**Goal of the exercise**
Below are some records; return each one exactly.

**Stored records**
{"formula": "Cs2ScAlF4Cl4", "sg": "I4/mmm", "xc": "SG4", "remark": "doubtful", "hole mass (harmonic mean over directions) [m_e]": 1.455}
{"formula": "K3AgH4", "sg": "Imm2", "xc": "HLE16", "mean electron mass [m_e]": 0.90}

First-principles data

DFT-r2SCAN predicts that Co4MnVGe2 (R-3m, No. 166) has a formation energy of -0.3 eV atom⁻¹.
Experiment gives HgTe (F-43m) a formation enthalpy of -33.9 kJ/mol (298 K). DFT-r2SCAN predicts that cinnabar HgTe (P3_121, No. 152) has a formation energy of -0.2 eV atom⁻¹.
r2SCAN+rVV10 gives Nb8NiPTe8 (P422, No. 89) a formation energy of -0.6 eV atom⁻¹.
DFT-r2SCAN predicts that HfAl2BeN4 (Pc, No. 7) has a formation energy of -1.5 eV atom⁻¹.
Measurements on Si2Te3 (P-31c) find a formation enthalpy of -18.3 kcal/mol, or -0.159 eV/atom (mass spectrometry of vapour). HSE06+D3 gives Si2Te3 (C2, No. 5) a formation energy of -0.1 eV atom⁻¹.
DFT-r2SCAN predicts that CuY2Si3 (P-6m2, No. 187) has a formation energy of -0.7 eV atom⁻¹.
DFT-r2SCAN predicts that W2TaGeSi5 (I4mm, No. 107) has a formation energy of -0.3 eV atom⁻¹.
DFT-r2SCAN gives Nb2TiC3 (Immm, No. 71) a formation energy of -0.8 eV atom⁻¹.
r2SCAN+U gives ilmenite-type SnMnO3 a formation energy of -2.0 eV atom⁻¹.
DFT-r2SCAN gives LaPr4Ga (P4/mmm) a formation energy of -0.2 eV atom⁻¹.
DFT-r2SCAN predicts that Sc5S4Cl2 (P-3m1, No. 164) has a formation energy of -2.2 eV atom⁻¹.
r2SCANh predicts that AlZnON (Pca2_1, No. 29) has a formation energy of -1.7 eV atom⁻¹.
DFT-r2SCAN predicts that Co3Si8 (Pm-3m, No. 221) has a formation energy of -0.2 eV atom⁻¹.
DFT-r2SCAN predicts that Ga7Pt3 (Im-3m, No. 229) has a formation energy of -0.6 eV atom⁻¹.
DFT-r2SCAN predicts that BeOsGe (Fdd2, No. 43) has a formation energy of -0.2 eV atom⁻¹.
r2SCAN+rVV10 predicts that Sn2HgSe3 (C2/c, No. 15) has a formation energy of -0.4 eV atom⁻¹.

Crystal & Space group & Case & experiment & Theory & Volume [Å³ per atom] \\
\hline
rhombohedral gallium phosphide (GaP) & #166 & P = 12 GPa & GaP (F-43m) at ambient pressure: volume = 20.24 Å³/atom (diffraction) & DFT (PBEsol) & 18.4 \\
rhombohedral Mn$_2$PCl & #166 & - & - & DFT (PBE) & 17.9 \\
TaVSe5 & I4mm & at 4.5 GPa & - & PET-OMAD-S (machine-learned potential) & 30.6 \\
cubic ordered Al$_{0.75}$Ga$_{0.25}$P & #215 & -1.5% uniaxial deformation along [001] & - & DFT (PBEsol) & 20.3 \\
trigonal ordered Cd$_{0.25}$Zn$_{0.75}$S & #156 & +1.2% uniaxial deformation along [1-100] & - & Stillinger-Weber (force field) & 21.1 \\
monoclinic MgCd$_2$ZnO$_4$ & #8 & P = 15 GPa & - & DFT (PBEsol) & 10.5 \\
trigonal TaW$_2$MoN$_4$ & #156 & under biaxial strain of +2.4% in the (0001) plane & - & PET-OMAD-S (machine-learned potential) & 12.2 \\
hexagonal AlP$_3$N$_4$ & #187 & - & - & PBE+D3(BJ) & 11.4 \\
rhombohedral Ag$_2$Cu$_3$NiIn$_2$ & #160 & P = 3 GPa & - & DFT (r2SCAN) & 14.8 \\
CSn3 & P-4m2 & - & - & DFT (PBEsol) & 23.7 \\
brownmillerite Sr2In2O5 & Ima2 & +1.6% uniaxial strain along [100] & unstrained Sr2In2O5 (Ima2): volume = 15.46 Å³/atom (diffraction) & DFT (PBEsol) & 15.6 \\
tetragonal ordered Hf$_{0.75}$Zr$_{0.25}$O$_2$ & #111 & under biaxial strain of -1.5% in the (001) plane & - & PET-OMAD-S (machine-learned potential) & 10.7 \\
trigonal Sc$_2$Ge$_2$Te$_5$ & #164 & -3.6% uniaxial deformation along [0001] & - & rev-vdW-DF2 & 28.0 \\
tetragonal ordered AlP$_{0.6}$As$_{0.4}$ & #119 & under biaxial strain of -1.5% in the (110) plane & - & DFT (PBEsol) & 21.1 \\
rhombohedral TiMo & #166 & - & - & DFT (r2SCAN) & 16.2 \\
cubic lanthanum titanium trioxide & #221 & - & volume = 12.05 Å³/atom (diffraction) & LDA+U & 11.7 \\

**Exercise result**
{"formula": "Cs2ScAlF4Cl4", "sg": "I4/mmm", "xc": "SG4", "remark": "doubtful", "hole mass (harmonic mean over directions) [m_e]": 1.455}
{"formula": "K3AgH4", "sg": "Imm2", "xc": "HLE16", "mean electron mass [m_e]": 0.90}

First-principles data

DFT-r2SCAN predicts that Co4MnVGe2 (R-3m, No. 166) has a formation energy of -0.3 eV atom⁻¹.
Experiment gives HgTe (F-43m) a formation enthalpy of -33.9 kJ/mol (298 K). DFT-r2SCAN predicts that cinnabar HgTe (P3_121, No. 152) has a formation energy of -0.2 eV atom⁻¹.
r2SCAN+rVV10 gives Nb8NiPTe8 (P422, No. 89) a formation energy of -0.6 eV atom⁻¹.
DFT-r2SCAN predicts that HfAl2BeN4 (Pc, No. 7) has a formation energy of -1.5 eV atom⁻¹.
Measurements on Si2Te3 (P-31c) find a formation enthalpy of -18.3 kcal/mol, or -0.159 eV/atom (mass spectrometry of vapour). HSE06+D3 gives Si2Te3 (C2, No. 5) a formation energy of -0.1 eV atom⁻¹.
DFT-r2SCAN predicts that CuY2Si3 (P-6m2, No. 187) has a formation energy of -0.7 eV atom⁻¹.
DFT-r2SCAN predicts that W2TaGeSi5 (I4mm, No. 107) has a formation energy of -0.3 eV atom⁻¹.
DFT-r2SCAN gives Nb2TiC3 (Immm, No. 71) a formation energy of -0.8 eV atom⁻¹.
r2SCAN+U gives ilmenite-type SnMnO3 a formation energy of -2.0 eV atom⁻¹.
DFT-r2SCAN gives LaPr4Ga (P4/mmm) a formation energy of -0.2 eV atom⁻¹.
DFT-r2SCAN predicts that Sc5S4Cl2 (P-3m1, No. 164) has a formation energy of -2.2 eV atom⁻¹.
r2SCANh predicts that AlZnON (Pca2_1, No. 29) has a formation energy of -1.7 eV atom⁻¹.
DFT-r2SCAN predicts that Co3Si8 (Pm-3m, No. 221) has a formation energy of -0.2 eV atom⁻¹.
DFT-r2SCAN predicts that Ga7Pt3 (Im-3m, No. 229) has a formation energy of -0.6 eV atom⁻¹.
DFT-r2SCAN predicts that BeOsGe (Fdd2, No. 43) has a formation energy of -0.2 eV atom⁻¹.
r2SCAN+rVV10 predicts that Sn2HgSe3 (C2/c, No. 15) has a formation energy of -0.4 eV atom⁻¹.

Crystal & Space group & Case & experiment & Theory & Volume [Å³ per atom] \\
\hline
rhombohedral gallium phosphide (GaP) & #166 & P = 12 GPa & GaP (F-43m) at ambient pressure: volume = 20.24 Å³/atom (diffraction) & DFT (PBEsol) & 18.4 \\
rhombohedral Mn$_2$PCl & #166 & - & - & DFT (PBE) & 17.9 \\
TaVSe5 & I4mm & at 4.5 GPa & - & PET-OMAD-S (machine-learned potential) & 30.6 \\
cubic ordered Al$_{0.75}$Ga$_{0.25}$P & #215 & -1.5% uniaxial deformation along [001] & - & DFT (PBEsol) & 20.3 \\
trigonal ordered Cd$_{0.25}$Zn$_{0.75}$S & #156 & +1.2% uniaxial deformation along [1-100] & - & Stillinger-Weber (force field) & 21.1 \\
monoclinic MgCd$_2$ZnO$_4$ & #8 & P = 15 GPa & - & DFT (PBEsol) & 10.5 \\
trigonal TaW$_2$MoN$_4$ & #156 & under biaxial strain of +2.4% in the (0001) plane & - & PET-OMAD-S (machine-learned potential) & 12.2 \\
hexagonal AlP$_3$N$_4$ & #187 & - & - & PBE+D3(BJ) & 11.4 \\
rhombohedral Ag$_2$Cu$_3$NiIn$_2$ & #160 & P = 3 GPa & - & DFT (r2SCAN) & 14.8 \\
CSn3 & P-4m2 & - & - & DFT (PBEsol) & 23.7 \\
brownmillerite Sr2In2O5 & Ima2 & +1.6% uniaxial strain along [100] & unstrained Sr2In2O5 (Ima2): volume = 15.46 Å³/atom (diffraction) & DFT (PBEsol) & 15.6 \\
tetragonal ordered Hf$_{0.75}$Zr$_{0.25}$O$_2$ & #111 & under biaxial strain of -1.5% in the (001) plane & - & PET-OMAD-S (machine-learned potential) & 10.7 \\
trigonal Sc$_2$Ge$_2$Te$_5$ & #164 & -3.6% uniaxial deformation along [0001] & - & rev-vdW-DF2 & 28.0 \\
tetragonal ordered AlP$_{0.6}$As$_{0.4}$ & #119 & under biaxial strain of -1.5% in the (110) plane & - & DFT (PBEsol) & 21.1 \\
rhombohedral TiMo & #166 & - & - & DFT (r2SCAN) & 16.2 \\
cubic lanthanum titanium trioxide & #221 & - & volume = 12.05 Å³/atom (diffraction) & LDA+U & 11.7 \\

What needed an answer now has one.